The core of the NOAA Corps safety approach is known as “operational risk management,” a dry bureaucratic phrase that might more colorfully be described as flight planning on steroids. Before each mission, risks are systematically assessed and detailed in spreadsheets: wind and weather conditions, proximity to terrain, distance from available alternates, planned altitudes, and the nature of the mission itself. Steller sea lions have a penchant
for narrow Aleutian beaches, where katabatic winds known as williwaws—they have been clocked at more than 100 mph—can make a pilot’s life very interesting. Ask any NOAA pilot about the challenges of the job, and you will hear a thing or two about Alaska’s williwaws.
Photographing the massive marine mammals clustered on those narrow beaches requires delicate maneuvering, banking the aircraft to point the belly-mounted camera on target, while avoiding the volcanic rock just a few feet from the wing tip. That becomes one of the many items detailed in ORM checklists that can swell into binders an inch thick, circulated among the pilots for consideration and feedback.
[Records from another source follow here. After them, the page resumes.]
Within HSE, the iron-hydrogen pair (Feᵢ–Hᵢ) in diamond cubic Si (charge 0, spin 3/2, about Cs symmetry, nucleus: Si with 1 H at 1.58 Å, 3 Si at 2.32 to 2.39 Å and 1 Fe at 2.39 Å, 2.39 Å from the atom with the most spin) (remark: the isotropic part lacks core polarization) is found to have a ²⁹Si HFC Axx (principal value of smallest magnitude) of -5.26 MHz, an intermediate-magnitude principal value of the ²⁹Si hyperfine tensor of -7.66 MHz and a silicon-29 hyperfine interaction along the principal axis of strongest coupling of -12.0 MHz.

Calculated properties

crystal, functional, remark, E_bind for neutral pair from neutral constituents (positive means attraction) [eV]
O on S's site beside O on S's site in the same plane in free-standing monolayer 2H-MoS2, HSE06, not checked against measurements, -0.03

Simulation summary

formula; space group; system; experiment; theory; remark; result
Ac₄Cu₂Te₃; #12; (20-3)-oriented surface; -; DFT-r2SCAN; perhaps lowered by a distortion; surface energy 0.5 J/m2
SrLaFeMoO₆; #4; -; -; DFT-r2SCAN; -; volume 12 Å³/atom
Lu₂Hf₂O₇; #40; -; Lu2Hf2O7 (disordered fluorite, Fm-3m): density = 9.4 g/cm³ (approximate value); DFT-HSE06; -; "calculated least direct gap 5.32 eV; density 9.82 g/cm³; energy above competing phases 52 meV/atom"
PaTcTe₆SO₁₆(SO₄)₃; #1; -; -; r2SCAN+rVV10; -; formation energy -1.5 eV/atom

With RPBE//rev-vdW-DF2, we obtain for Ru(EtCp)(dmpd) adsorbed on Ru(0001) precovered with 7.5 NH per nm² (1.59 nm² cell, dmpd: 2,4-dimethylpentadienyl) (remark: the same calculation in rev-vdW-DF2 missed its lab check on clean surfaces) an adsorption energy ΔE_ads (exothermic negative) of 0.60 eV.
Calculations on Sn(NMe2)4 adsorbed on amorphous InGaZnO4 with 6.9 OH per nm² (adsorbed without dissociation, 0.86/nm²) with ωB97M-V//r2SCAN+rVV10 (remark: not checked against measurements; one small patch, and a learned potential made the glass; the surface is metastable, as it has a lower form; at best metastable, as a reacted form is lower in r2SCAN+rVV10) yield an adsorbate binding energy Eb (more negative = stronger binding) of -2.41 eV.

Computed values

r²SCAN+rVV10 predicts that CsCoScTe3 (space group Cmcm) has an electron DOS effective mass of 6.4 m0, a conduction band effective density of states Nc at room temperature of 4.1e+20 cm^-3, a ΔE to next CB (same spin) of 0.00 eV, a mh of 0.54 m0, a mh* (DOS) of 1.5 m0 and an effective density of states for holes at room temperature of 4.6e+19 cm^-3.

Calculated properties

compound	symmetry	system	method	result
Mo₄TaN₅	Amm2	neutral vacancy on the Mo sublattice (site 4 of 4), periodic cell with 50 atoms	DFT-PBEsol	N(E) within ~0.4 eV of EF 0.432 states/eV per atom
BiSrLi	P4/nmm	-	DFT-r2SCAN	E_form -1.00 eV per atom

DFT results

With r2SCAN, we obtain for Te on Sb's site at the coherent twin boundary on (111) in GaSb in F-43m (a rotation twin, charge +1) a Q<sub>Bader</sub>(Te), site nearest the fault plane of -0.56 e, a nearest-neighbour distance of Te at the site closest to the fault plane of 2.763 Å, a Bader charge of Te far from the fault of -0.55 e and a Te nearest-neighbour distance far from the fault plane of 2.762 Å. With r2SCAN, we obtain for Te substituting for N at an intrinsic stacking fault (ISF) on (111) in cubic GaN (gallium nitride) in F-43m (in the q = +1 charge state) a Q<sub>Bader</sub>(Te), site nearest the fault plane of -0.67 e, a nearest-neighbour distance of Te at the site closest to the fault plane of 2.425 Å, a Bader charge of Te far from the fault of -0.65 e and a Te nearest-neighbour distance far from the fault plane of 2.418 Å. Calculations on Te_P at the (111) CTB in cubic GaP (gallium phosphide) in F-43m (twinned by rotation, not reflection, net charge +1) with r²SCAN (VASP) yield a Q<sub>Bader</sub>(Te), site nearest the fault plane of -0.5 e, a minimum Te–Ga separation for the site nearest the fault plane of 2.646 Å, a distance of the Te atom from its nominal position when occupying the site nearest the fault plane of 0.00 Å, a Bader charge of Te far from the fault of -0.5 e, a distance from Te to its nearest Ga neighbor in the bulk-like region far from the fault of 2.644 Å and an off-center displacement of Te far from the fault of 0.00 Å. Calculations on tellurium at a substitutional germanium site at the extrinsic stacking fault on the (111) plane in cubic Ge (germanium) in Fd-3m (in the q = 0 charge state) with r²SCAN (VASP) yield a Q<sub>Bader</sub>(Te), site nearest the fault plane of -0.2 e, a minimum Te–Ge separation for the site nearest the fault plane of 2.677 Å, a distance of the Te atom from its nominal position when occupying the site nearest the fault plane of 0.20 Å, a Bader charge of Te far from the fault of -0.2 e, a distance from Te to its nearest Ge neighbor in the bulk-like region far from the fault of 2.749 Å and an off-center displacement of Te far from the fault of 0.01 Å.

For each risk, a mitigation strategy is devised and refined, if mitigation is possible. The pilots apply decades (centuries, really) of collective aviation knowledge and experience to the task of making dangerous missions as safe as they can be.
Halverson, a U.S. Navy-trained Orion captain accustomed to flying into hurricanes, said general aviation pilots might do well to replicate the process, at least to a degree. “It doesn’t have to be as formal,” Halverson said. “At least think about things before you go flying.”
Teamwork offers another layer of protection, and is drilled into the NOAA Corps culture. Even before pilot and co-pilot grasp the power levers together through the takeoff, as the pilots did departing Hyannis, there is collaboration—on the weather briefing, the flight plan, and decision to launch—and each member of the flight crew is expected to speak up when necessary. Lt. j.g. Robert Mitchell, a Twin Otter instructor and lead point of contact for its operations, said the ideal NOAA Corps pilot is as disciplined as he or she is skilled.